Erin remembered being nervous about playing against her mother for the first time, but she laughed as she recalled that moment. “First, I was super nervous that I traveled and embarrassed that it, of course, was right in front of her, but looking back, it was a funny memory,” she said. “It was special. I got to play against my mom, which not many people get to do.”

Leary said that retiring from the sidelines would free her to cheer her daughters on from the bleachers, but she said that calling it quits was bittersweet. Retirement had been on her mind for two years, she acknowledged, but she decided to wait for DeGiulio to score her 1,000th point, which she did on Jan. 7. Leary had coached Brooke’s older sisters, Leanna and Brittany, as well, and Brooke said she was honored that her coach waited to retire until after she hit the milestone.

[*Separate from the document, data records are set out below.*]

Machine-learning estimates for known or invented materials

formula; functional; remark; φBn [eV]
NiSi on top of H-terminated diamond(001); ML-r2SCAN with HSE06 band edges; this method failed a lab check; 4.91
HfPt3 on SiGe(001); ML-r2SCAN with HSE06 band edges; this method failed a lab check; 0.72
α-FeSi2 on AlGaN2(10-10); ML-r2SCAN with HSE06 band edges; this method failed a lab check; 1.52
RhSn2 on top of O-terminated diamond(111); ML-r2SCAN with HSE06 band edges; this method failed a lab check; 4.19
ScNi on top of O-terminated diamond(001); ML-r2SCAN with HSE06 band edges; this method failed a lab check; 3.59
HfMo2 on top of H-terminated diamond(111); ML-r2SCAN with HSE06 band edges; this method failed a lab check; 4.23
VIr on AlN(000-1); ML-r2SCAN with HSE06 band edges; this method failed a lab check; 2.04
ScCu2Ga on c-BN(110); ML-r2SCAN with HSE06 band edges; this method failed a lab check; 2.82
Gd3Si5 on top of AlGaN2(0001); ML-r2SCAN with HSE06 band edges; "this method failed a lab check; 4f levels left out"; 1.21
Ca5Ge3 on top of AlN(000-1); ML-r2SCAN with HSE06 band edges; this method failed a lab check; 3.02
TaCr2 on top of Si(110); ML-r2SCAN with HSE06 band edges; this method failed a lab check; 0.47
VRh on top of GaN(10-10); ML-r2SCAN with HSE06 band edges; this method failed a lab check; 0.78
Ni2Si on top of 4H-SiC(000-1); ML-r2SCAN with HSE06 band edges; this method failed a lab check; 1.27
RhPb on top of β-Ga2O3(100); ML-r2SCAN with HSE06 band edges; this method failed a lab check; 0.41
VRh3 on In2AsP(001); ML-r2SCAN with HSE06 band edges; this method failed a lab check; 0.08
Zr6FeAl2 on top of β-Ga2O3(-201); ML-r2SCAN with HSE06 band edges; this method failed a lab check; -0.28
HfN on AlGaN2(0001); ML-r2SCAN with HSE06 band edges; this method failed a lab check; 1.59
Rh2Sn on top of AlGaSb2(001); ML-r2SCAN with HSE06 band edges; this method failed a lab check; 0.52
Ni3Sn4 on top of AlGaN2(10-10); ML-r2SCAN with HSE06 band edges; this method failed a lab check; 2.05
GdSi on top of AlGaN2(10-10); ML-r2SCAN with HSE06 band edges; "this method failed a lab check; 4f levels left out"; 1.68
HfMo2 on 3C-SiC(001); ML-r2SCAN with HSE06 band edges; this method failed a lab check; 0.42
VB2 on c-BN(001); ML-r2SCAN with HSE06 band edges; this method failed a lab check; 2.84
Nb3Au2 on GaN(10-10); ML-r2SCAN with HSE06 band edges; this method failed a lab check; 0.78
TaPt3 on Si(001); ML-r2SCAN with HSE06 band edges; this method failed a lab check; 0.62
YIn on top of SiGe(001); ML-r2SCAN with HSE06 band edges; this method failed a lab check; 0.33
CaMg2 on top of ZnO(0001); ML-r2SCAN with HSE06 band edges; this method failed a lab check; -0.23
Hf5Si3 on top of InP(110); ML-r2SCAN with HSE06 band edges; this method failed a lab check; 0.32
LaPt2 on top of CdSe(0001); ML-r2SCAN with HSE06 band edges; this method failed a lab check; -0.53
YAs on CdSe(0001); ML-r2SCAN with HSE06 band edges; this method failed a lab check; -0.26
YPt3 on top of 3C-SiC(110); ML-r2SCAN with HSE06 band edges; this method failed a lab check; 0.62
V3Pd on top of Si(111); ML-r2SCAN with HSE06 band edges; this method failed a lab check; 0.43
NbAu2 on top of InGaP2(110); ML-r2SCAN with HSE06 band edges; this method failed a lab check; 0.89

# Properties predicted by machine learning for materials that may not exist (not simulated directly)

1. KLaO2(0001) [R-3m]/titanium monoboride (001) [Pnma] interface: ML-r²SCAN+rVV10 (remark: this method failed a lab check) work of separation 0.33 J/m²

ML-r²SCAN with HSE06's shift predicts that amorphous Si44Ge43Hf13 oxide (remark: a learned potential made the glass; this method failed a lab check) has a predicted Eg (Tauc) of 5.6 eV. ML-r²SCAN+rVV10 gives a-Sn₀.₄Ge₀.₃₇In₀.₂₃O₁.₈₉ (remark: a learned potential made the glass) a formation energy of -1.7 eV/atom. an ML model of a dielectric-dependent hybrid + SOC predicts that NaNbO3/LaAl0.5Sc0.5O3 on Sr0.5Ca0.5TiO3(001) (remark: this method failed a lab check) has a valence-band offset (first layer minus the second layer) of -0.1 eV. ML-DFT-r2SCAN predicts that the neutral Sc vacancy (V_Sc) in Ge₂N₃Sc₆Si [No. 146] (Sc-rich limit) has an energy of formation of 3.2 eV. ML-DFT-r2SCAN gives a (0001) slab of Al₂Mn₃V [No. 164] a workfunction of 3.9 eV. ML-HSE06 + SOC gives In0.9375Al0.0625As0.6875Sb0.3125/In0.125Al0.875As0.5Sb0.5 on InP(001) (remark: this method failed a lab check) a valence-band offset (first layer minus the second layer) of 0.5 eV. ML-DFT-r2SCAN gives the amorphous ZrO₂–CdHf interface (remark: a learned potential made the glass) a work per unit area to separate the interface without relaxation of 2.2 J/m2. ML-DFT-r2SCAN gives Ag5O4F [P21/m] an E_form of -0.3 eV/atom.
formula & space group & method & static dielectric constant \\
\hline
tetragonal NpBa6O8 & P4_2/mnm, no. 136 & ML-r2SCAN & 23.0 \\
monoclinic GaSc3O6 & C2/m, no. 12 & ML-r2SCAN+rVV10, with HSE06's ε∞ & 16.8 \\
monoclinic MgN6 & C2, no. 5 & ML-r2SCAN & 4.89 \\
Sr14LaY4LuO23 & R3c & ML-r2SCAN & 16.8 \\
ScNbO4 & C2/m & ML-r2SCAN & 18.5 \\
Ag20Br2Cl3F15 & P3m1 & ML-r2SCANh & 9.2 \\
YSnSbO6 & P1 & ML-r2SCAN & 12.1 \\
orthorhombic TaSb3O7 & C222_1, no. 20 & ML-r2SCAN & 47.3 \\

{"formula": "amorphous Ga43Te16Se41 (at.%)", "xc": "ML-r²SCAN+rVV10", "remark": "a learned potential made the glass", "per-atom formation energy [eV atom⁻¹]": -0.5}
{"formula": "junction between GaAs1−xSbx (x = 0.3125) and In0.4375Al0.375Ga0.1875As (substrate: AlAs0.875Sb0.125(001))", "xc": "ML-HSE06 + spin-orbit coupling", "remark": "this method failed a lab check", "valence band offset ΔEv (positive if lower in the second layer) [eV]": 0.5}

Fe1.4Ti1.6O4; ML-estimated static relative permittivity; 19.7
Ni0.6Sr0.4MnO3; ML-estimated static relative permittivity; 8.3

formula & symmetry & theory & result \\
\hline
CoRhNiGe & F-43m & ML-DFT (r2SCAN) & formation energy with SOC -0.2 eV atom⁻¹ \\
CaPd$_3$Al$_9$ & R32 & ML-DFT (r2SCAN) & reflectance at a wavelength of 550 nm 53 % \\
- Zn3Ca9Ba (space group C2/m): ML-r2SCAN B 20 GPa
- RhMg4Y (space group Pmma): ML-r2SCAN interband part of Im ε(ω) at a photon energy of 1.25 eV 26.7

Rb2PbCl6(100) [Fm-3m]/Cu3NbSe4(110) [P-43m] heterostructure; ML-r2SCAN+rVV10 with HSE06 band edges; conduction offset (film less substrate) -1.70 eV
Hg2Pd2RhZn in P3m1, No. 156; ML-DFT (r2SCAN); Poisson ratio 0.393
LaO2TeY in I4mm, No. 107; ML-r2SCAN shifted to the HSE06 gap; refractive index at 589 nm 2.68
Ba6Sr4Mn3Ga30Co2 in R32; ML-DFT (r2SCAN); colour CIELAB (L*) 80.4
P63/mmc Zr(0001) on P42/nmc ZrO2(101), fit 3; ML-r2SCAN+rVV10 with HSE06 band edges (remark: this method failed a lab check); hole barrier 4.71 eV
CN7Rb in P212121, No. 19; ML-DFT (r2SCAN); highest longitudinal phonon frequency at gamma 2164 cm-1
Mo6Ta2W in C2/m, No. 12; ML-DFT (r2SCAN); elastic constant (C44) 118.8 GPa
ordered Sc9Te4.5S1.5CN2 in C2/m, No. 12; ML-DFT (r2SCAN); Poisson ratio 0.223
CsO3RbSi in C2/m, No. 12; ML-r2SCANh; estimated band gap with spin-orbit coupling 5.33 eV
Rb2LiCeH6 in Fm-3m; ML-r2SCAN+U; magnetisation 0.083 T
InHfSbO5 in Pnma; ML-r2SCAN+rVV10; cohesive energy 5.68 eV/atom
CuAu2Al2 in P-1; ML-DFT (r2SCAN); reflectance (633 nm) 63.5 %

Estimates, from a fitted model

# ML-estimated fundamental band gap [electron-volts]; ML-estimated modulus of rigidity [gigapascals]; ML-estimated melting point [kelvins]
Ti$_{0.94}$Sn$_{0.06}$Cl$_2$ is 1.9 15 973
K$_{0.95}$Cs$_{0.05}$I$_3$ is 1.7 3.9 532
Cs$_4$Ti$_2$Ag$_4$Ir$_2$S$_{11}$ is 1.4 15 1178
Cd3S2Br2 [I213] is 2.7 13 985
Cu$_{1.92}$S$_{0.009}$O$_{0.9}$N$_{0.171}$ is 2.3 16 1261
Sr3Sn0.3Bi2.7Se8 is 0.8 21 1244
Ba$_{0.25}$Hg$_{0.75}$S is 1.9 18 1103
Na2CaSiS4 is 4.2 18 1312
Cs$_2$NiSnSe$_4$ is 1.1 9 1018
Sc$_{0.62}$Mg$_{0.38}$O$_2$ is 5.1 79 1850
CaAg$_{0.1}$Cu$_{0.9}$P is 1.5 51 1447
Zn$_{0.85}$Mg$_{0.15}$S is 3.8 30 1733
CdS0.6Se0.4O5 is 4.5 18 788
Li11La12Pr3O28 is 5.1 59 1878
Cs3Sb0.88Bi1.12Cl9 [P321] is 2.8 7.4 874
NbCuNO is 1.4 71 1590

# ML estimates for possibly hypothetical materials

[ML-r²SCAN] Pd7Bi2 (P42/mnm): E_f = -0.20 eV per atom
[ML-r2SCAN+rVV10] Rb2LiScCl6 (P-1) (remark: without LO-TO splitting): ω_max(Γ) = 357 1/cm
[ML-r²SCAN] Tm3Au6Al2 (Im-3m): bulk resistivity at room temperature = 61 μΩ cm
[ML-r2SCAN+rVV10 with HSE06 band edges] monolayer α-In2Se3 (octahedral In down) on Os(10-10) (remark: this method failed a lab check): Schottky barrier to the conduction band = 0.01 eV
[ML-r2SCAN+rVV10] BaY18Te21 (P-62m): modulus of rigidity = 28.4 GPa
[ML-r2SCAN+rVV10] Ba2BiAlO6 (Fm-3m), (221) surface: surface energy per unit area = 1.22 J/m²
[ML-r2SCAN+rVV10] AgSe6Br2 (P-1): E_f = -0.08 eV per atom
[ML-r2SCAN+rVV10] amorphous Ba33Ta30Ti23Nb14 oxide (remark: a learned potential made the glass): Young's modulus E = 66 GPa
[ML-r²SCAN] LiFePbO4 (Imma), (001) surface: surface energy per unit area = 0.87 J/m²
[ML-r²SCAN] a-HfSiO4/Al3Nb interface (remark: a learned potential made the glass): W_sep (unrelaxed) = 1.10 J/m²
[ML-r2SCAN+rVV10] Al0.41Zr0.35Ge0.24O1.8 glass (remark: a learned potential made the glass): formation energy = -2.99 eV per atom
[ML-HSE06] C6H5K2NaO7 (P-1), S on O's site (remark: further charges may be stable): trap level Et − Ev (+/0) = 0.92 eV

| compound | symmetry | system | theory | remark | result |
|---|---|---|---|---|---|
| Cu2CoLa6 | P-62m | - | ML-r²SCAN | - | absorption of a small sphere in water (400 to 700 nm) 16.5 μm²/μm³ |
| Li3O3Y | I4cm | - | ML-r²SCAN + spin-orbit coupling | - | conduction spin splitting 0.0 meV |
| AgCoLa2As2O2 | P-4m2 | neutral Ag vacancy, Ag-rich | ML-r²SCAN | - | change of net moment 0.01 μB |
| Pnma TiSi(001) on Imma Zn2SnO4(010) [spinel (110)] | - | - | ML-r²SCAN+rVV10 with HSE06 band edges | this method failed a lab check | hole barrier 2.79 eV |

Learned estimates of DFT results for known or invented materials (not first-principles results).

Formula, Space group, System, Method, Remark, Result
Hf₆HgAu₈C, #160, -, ML-r2SCAN meta-GGA, -, r2SCAN plasma frequency 2.64 eV
Na3US4, Cmmm, -, ML-r2SCAN and r2SCAN+rVV10, -, total (electronic + ionic) dielectric constant 11.6
Zn₂HfH₈, #12, -, ML-r2SCAN meta-GGA, -, ΔE_f -0.10 eV atom⁻¹
β-Al₁.₂₅In₀.₂₅Ga₀.₅O₃/β-Ga₁.₂₅Al₀.₇₅O₃ heterostructure on a (001) β-Al₁.₂₅Ga₀.₇₅O₃ substrate, -, -, an ML model of a dielectric-dependent hybrid + spin-orbit coupling, this method failed a lab check, E_v(β-Al₁.₂₅In₀.₂₅Ga₀.₅O₃) - E_v(β-Al₀.₇₅Ga₁.₂₅O₃) -0.09 eV
CrSeBr, Pmmn, -, ML-HSE06 hybrid DFT, -, estimated energy band gap 0.99 eV
BaNb in contact with a-Al₂O₃, -, -, ML-r2SCAN meta-GGA, a learned potential made the glass, W_sep (unrelaxed) 2.17 J/m²
molybdenum, -, Si as a dilute alloying solute, ML-r2SCAN meta-GGA, -, heat of solution with respect to the pure elemental solute -0.54 eV
titanium, #194, Ag as a dilute alloying solute, ML-r2SCAN meta-GGA, -, heat of solution with respect to the pure elemental solute 0.43 eV
Ca₄Al₃Ge(110) slab, #25, -, ML-r2SCAN meta-GGA, -, E_surf 0.76 J/m²
"hexagonal AuSn(101̄1) deposited on cubic SrO(100), fit 2", -, -, ML-r2SCAN+rVV10 with HSE06 band edges, this method failed a lab check, electron barrier height 2.31 eV
C12H12N6O4, P-1, O vacancy, ML-r2SCAN with HSE06 band edges, further charges may be stable, transition level ε(+/0) measured from the VBM 0.29 eV
amorphous Al61Mo22Si17 oxide, -, -, ML-r2SCAN+rVV10, a learned potential made the glass, ΔE_form -2.92 eV atom⁻¹
BiInO3/LaScO3 on CaZrO3(001), -, -, an ML model of a dielectric-dependent hybrid + spin-orbit coupling, this method failed a lab check, E_v(BiInO₃) - E_v(LaScO₃) 0.82 eV
La₃Cr₂Sb₆, #59, -, ML-r2SCAN meta-GGA, -, B_0 61 GPa
Mg₃CoFeS₅, #1, -, ML-r2SCAN meta-GGA, -, hole effective mass m_p* 9.0 m_0
"amorphous tin-silicon-arsenic-selenium-sulfur (15 at.% Sn, 11 at.% Si, 13 at.% As, 41 at.% Se and 20 at.% S)", -, -, ML-r2SCAN+D3, a learned potential made the glass, energy of formation per atom -0.30 eV atom⁻¹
{"compound": "GaTaO4", "space_group": "Pbcn", "system": "(110) surface, from the bulk band edges", "method": "ML-DFT (r2SCAN)", "ionization potential (IP) [eV]": 7.78}
{"compound": "(101)-oriented Ba4Sr3Ti11O29 surface", "space_group": "No. 53", "system": "from the bulk band edges", "method": "ML-hybrid DFT (HSE06)", "ionization potential (IP) [eV]": 6.57}
{"compound": "Sr2Ca2P3", "space_group": "C2/m", "system": "(001) surface, from the bulk band edges", "method": "ML-r2SCAN+rVV10", "ionization potential (IP) [eV]": 2.50}
{"compound": "(210)-oriented Tb2OSe2 surface", "space_group": "No. 62", "system": "from the bulk band edges", "method": "ML-hybrid DFT (HSE06)", "remark": "4f levels left out", "ionization potential (IP) [eV]": 5.80}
Estimates, from a fitted model

For each compound: ML-estimated lattice parameter a [angstroms]; ML-estimated bulk modulus B [GPa]; ML-estimated highest Raman-active frequency [cm-1]; ML-estimated melting point [K]
P-6m2 SSmPb | 4.14 59 231 1566
tetragonal Fe5B2.1P0.9 (I4/mcm) | 5.75 200 659 1704
tetragonal Sr2CuSi2S6O (P-42_1m) | 9.7 57 843 1288
P6/mmm DyV6Bi6 | 7.6 76 252 1413
trigonal LiCr0.01Ga0.99PdF6 (P-31c) | 4.88 68 617 1006
P3221 Si0.92C0.08O2 | 5.59 42.1 1310 1338
cubic intermetallic YbPd2 (Fd-3m) | 7.8 133 206 1671
cubic KSrF3 (potassium strontium fluoride) (Pm-3m) | 4.76 43.6 340 1374
cubic Eu0.84Ba0.16O (europium barium oxide) (Fm-3m) | 5.79 100 283 2199
tetragonal RbBa4Nb3O (rubidium barium niobium oxide) (I4/mcm) | 9.5 19.8 331 999
cubic Co2RuS4 (cobalt ruthenium sulfide) (Fd-3m) | 9.1 118 399 1417
Fm-3m Fe0.43Mn0.57S | 5.95 67 331 1495
Pm-3n Ta3Al | 5.27 205 326 2331
R-3c Rb4ZnBr6 | 12.0 13.0 180 804
tetragonal SrCo1.93Ni0.07As2 (strontium cobalt nickel arsenide) (I4/mmm) | 3.95 65 274 1386
cubic Rh3C7BrTe13 (F-43c) | 11.5 22.4 969 750
cubic Ba2ZnCO6 (Fm-3m) | 7.6 88 1324 1422
rhombohedral Ba4NbSb3O12 (R-3m) | 6.3 82 785 1616
cubic Cr3CeS4 (chromium cerium sulfide) (Pm-3n) | 6.22 85 353 1638
rhombohedral Cs4CdCl6 (cesium cadmium chloride) (R-3c) | 12.6 14.3 222 880
trigonal Si0.8Ge0.2O2 (P3_221) | 5.52 42.7 1166 1389
R-3c TmFe0.7Cu0.3O3 | 6.21 169 672 1761
tetragonal Na4Li2CuGe2O8 (P4_2/mnm) | 7.3 63 880 1227
rhombohedral intermetallic Y3Tl7Ag2 (R-3m) | 6.19 61 158 1016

Learned estimates of DFT results for real and hypothetical materials:

crystal & space group & system & method & remark & result \\
\hline
InZr & I4$_{1}$/amd & - & ML-r²SCAN & - & electron-phonon resistivity at 300 K 36.5 μΩ·cm \\
ZnGeAsP & Cc & Al on Zn's site, in the growth that favours it most & ML-r2SCAN with HSE06 band edges & further charges may be stable & defect formation energy with E$_{F}$ halfway between the VBM and CBM 0.58 eV \\
Ti2RuO5 & Cc & - & ML-r2SCAN+U & without LO-TO splitting & highest optical phonon frequency at Γ 734 cm⁻¹ \\
AgSe$_{3}$SrY & P2$_{1}$/m & (100) face, from the bulk band edges & ML-HSE06 & - & ionization energy 5.44 eV \\
Bi$_{6}$La$_{2}$O$_{9}$Y$_{4}$ & I4/mmm & (001) face & ML-r²SCAN & - & work function 4.87 eV \\
BaBeCuS$_{4}$Zr & I-4 & (100) face & ML-r²SCAN & - & ionization energy 3.89 eV \\
a-ZrO$_{2}$ gate dielectric on 1L WS$_{2}$ & - & - & ML-r2SCAN with hybrid band edges & a learned potential made the glass; this method failed a lab check & conduction-edge offset (insulator relative to the semiconductor) 1.41 eV \\
AsC$_{2}$V$_{4}$Zn & P-6m2 & - & ML-r²SCAN & - & predicted bandgap energy 0.00 eV \\
film of CuZn (110) on PbWO$_{4}$ (101) (scheelite type) & - & - & ML-r2SCAN+rVV10 & this method failed a lab check & interfacial work of separation 0.52 J m⁻² \\
Na$_{3}$O$_{8}$ScV$_{2}$ & P-3m1 & neutral vacancy on the oxygen sublattice, oxygen chemical potential at its upper limit & ML-r²SCAN & - & E$_{f}$ 5.21 eV \\
Tm(SeS3)Cl & Pnma & (010) surface, from the bulk band edges & ML-r²SCAN & 4f levels left out & ionization energy 6.66 eV \\
interface of β-Al$_{0.25}$In$_{0.25}$Ga$_{1.5}$O$_{3}$ with β-Al$_{0.75}$Ga$_{1.25}$O$_{3}$, strained to β-Al$_{0.5}$Ga$_{1.5}$O$_{3}$ (001) & - & - & an ML model of a dielectric-dependent hybrid + SOC & this method failed a lab check & CBO (second layer relative to the first layer) 0.68 eV \\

C6H12N2S4 (space group C2/m), (131) surface by ML-r²SCAN → surface energy per unit area 0.06 J/m²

Neural-network predictions for known or invented materials (not first-principles results).

When Na in an interstitial position in ZrBa2O4 (I4/mmm) is calculated with an ML model of the study of a defect (r2SCAN, against HSE06's band edges) (remark: further charges may be stable), the defect formation energy at mid-gap under the most favorable growth conditions is 0.47 eV.

When As incorporated on the Se sublattice in Be2Y2Sr2Se7 (P6_3mc) (in the growth that favours it most) is calculated with ML-r2SCAN with HSE06 band edges (remark: further charges may be stable), the defect formation energy at mid-gap is 1.09 eV.

When Br incorporated on the S sublattice in arsenic trisulfide (P2_1/c) (in the growth that favours it most) is calculated with ML-r2SCAN+rVV10 with HSE06 band edges (remark: further charges may be stable), the defect formation energy at mid-gap is 1.34 eV.

When Y incorporated on the Sr sublattice in strontium sulfide (Fm-3m) (in the growth that favours it most) is calculated with ML-r2SCAN+rVV10 with HSE06 band edges (remark: further charges may be stable), the defect formation energy at mid-gap is -1.14 eV.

Al$_2$SiS (110) surface (#122) / an ML model of the study of adsorption in HSE06+D4 (starting from r2SCAN's structures) / adsorption energy of F by HSE06+D4: -1.41 eV
amorphous germanium-tellurium-selenium (58 at.% Ge, 6 at.% Te and 36 at.% Se) / ML-r2SCAN+rVV10 (remark: a learned potential made the glass) / Young's modulus: 38.2 GPa
Na2Li3LaO4 (Pnnm) / ML-r2SCAN+U and HSE06 / static dielectric constant: 14.5
In$_{0.3125}$Al$_{0.5625}$Ga$_{0.125}$P/GaAs interface on InP(001) / ML-HSE06 + SOC (remark: this method failed a lab check) / hole barrier from the first layer into the second: -0.65 eV
La5AlTeO8 (C2/c), (10-1) surface, from the bulk band edges / ML-HSE / ionization energy: 4.08 eV
TmAlGe (Pnma) / ML-r2SCAN, quasi-harmonic to first order / mean linear thermal expansion at 300 K by r2SCAN: 12.4 10⁻⁶/K
PtAl(111) (P2$_1$3) contact on AlF$_3$(01$\bar{1}$2) (R$\bar{3}$c) / ML-r2SCAN+rVV10 with HSE06 band edges (remark: this method failed a lab check) / electron barrier: 2.87 eV
amorphous Si$_{25.8}$Ga$_{9.1}$O$_{65.2}$ / ML-HSE (remark: a learned potential made the glass) / estimated gap with tail states: 5.37 eV
Bi (#166), dilute Sb impurity / ML-r2SCAN+rVV10 / heat of solution from its element: 0.09 eV
RbNaSrLu$_4$O$_8$ (#11) / ML-r²SCAN / shear modulus: 53 GPa
amorphous Nb$_{21.8}$Al$_{7.9}$Ca$_{1.9}$O$_{68.4}$ / ML-r2SCAN+rVV10 (remark: a learned potential made the glass) / Young's modulus: 78 GPa
amorphous C0.63H0.21N0.12Si0.04 (1.987 g/cm3) / ML-r2SCAN+rVV10 (remark: a learned potential made the glass) / formation energy: 0.10 eV/atom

formula & space group & system & theory & remark & result \\
\hline
F-43m CuCl(110)/F-43m BeS(100) & - & - & ML-r²SCAN+rVV10 with HSE06 band edges & - & VBO (film relative to the substrate) 0.91 eV \\
Mg$_{5}$Sn$_{5}$As$_{4}$P$_{6}$ & P4$_{2}$/mnm, tetragonal & - & ML-HSEsol & - & E$_{f}$ -0.34 eV atom⁻¹ \\
amorphous Al63Zr25Co12 oxide & - & - & ML-r²SCAN+rVV10 & a learned potential made the glass & energy of formation from the elements -3.22 eV atom⁻¹ \\
BaCeCuS3 & Pnma & at 300 K & ML-r²SCAN+rVV10 & - & isotopically pure lattice thermal conductivity 2.30 W m-1 K-1 \\
Sn & Fm-3m & dilute Hf solute & ML-DFT-r2SCAN & - & solution energy E$_{sol}$ (elemental solute reference) 0.79 eV \\
Pt$_{3}$Sn(111) in contact with rock salt-type TaN(001) & - & - & ML-r²SCAN+rVV10 & this method failed a lab check & ideal work of separation (W$_{sep}$) 3.08 J/m^2 \\
SrSe & Fm-3m, cubic & Li interstitial (Li$_{\mathrm{i}}$) & ML-DFT-HSE06 & further charges may be stable & E(+1/0) - E$_{VBM}$ 3.04 eV \\
MnNb$_{2}$InO$_{8}$ & P2$_{1}$/m, monoclinic & - & ML-DFT-r2SCAN & - & bulk modulus B$_{0}$ 145 GPa \\
Ta$_{3}$ZrN$_{4}$ & Pm-3m, cubic & Ta–Zr antisite pair, charge: 0 & ML-DFT-r2SCAN & - & defect formation energy E$_{form}$ of a closely spaced antisite pair -0.38 eV \\
VIr/β-Ga$_{2}$O$_{3}$(100) Schottky junction & - & - & ML-r²SCAN with HSE06 band edges & this method failed a lab check & Schottky barrier height for electrons 0.41 eV \\
FeNi(WO$_{4}$)$_{2}$ & C2/m, monoclinic & - & ML-r²SCAN+U and HSE06 & - & static k value 14.3 \\
Cmce LaOS(110) covered by P6$_{3}$/mmc Be(0001), fit 2 & - & - & ML-r²SCAN+rVV10 with HSE06 band edges & this method failed a lab check & Schottky barrier height for electrons 2.29 eV \\
amorphous Pt73N24H3 at 2.637 g/cm³ & - & - & ML-DFT-r2SCAN & a learned potential made the glass & zero-frequency dielectric constant 17.5 \\
BaRaCaB$_{2}$O$_{6}$ & P1, triclinic & - & ML-DFT-HSE06 & - & ion-clamped dielectric constant 2.99 \\
film of Pb$_{3}$Ru on a-Al$_{2}$O$_{3}$ & - & - & ML-DFT-r2SCAN & a learned potential made the glass; this method failed a lab check & eWF 4.08 eV \\
amorphous Ni oxide & - & - & ML-r²SCAN with HSE06's shift & a learned potential made the glass; this method failed a lab check & predicted band gap energy by the Tauc method 4.15 eV \\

Learned estimates of DFT results for materials that may not exist (not first-principles results):

- Rh4PtGa4Sc4Ca in P4mm, no. 99: ML-r2SCAN meta-GGA resistivity × MFP, worst axis 42.3 ×10⁻¹⁶ Ω m²
- LaYCu3 in Cmcm: ML-r2SCAN meta-GGA resistivity × MFP, worst axis 21.8 ×10⁻¹⁶ Ω m²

“The day before, [Coach Leary] told me how excited she was because she had done it in high school and I was about to do it,” DeGiulio said. “When it happened, she stopped the game for me and she said she was just so proud of me. She certainly will be missed.”

In Leary’s final season, the team finished 12-8 and went to the conference semifinals before falling to Cold Spring Harbor.

Leary leaves a legacy and a lifetime of memories, but noted that seeing her players blossom off the court has been what has made her journey worthwhile. She said she enjoyed attending the weddings and baby showers of her former players, many of whom teamed up to throw her a surprise retirement party at EGP Land and Sea in Island Park on March 16. Leary is a caterer there on the weekends, and thought she was going in for a shift when it turned out to be a party for her. “That meant the world to me,” she said.

Come November, she said, retirement will start to sink in, when she isn’t reporting to practice. She added that she was happy to have earned the respect of her players. “They’d run through a wall for me, but at the same time, they knew I’d run through a wall for them,” she said. “There are so many great memories that are going to be in my heart for the rest of my life.”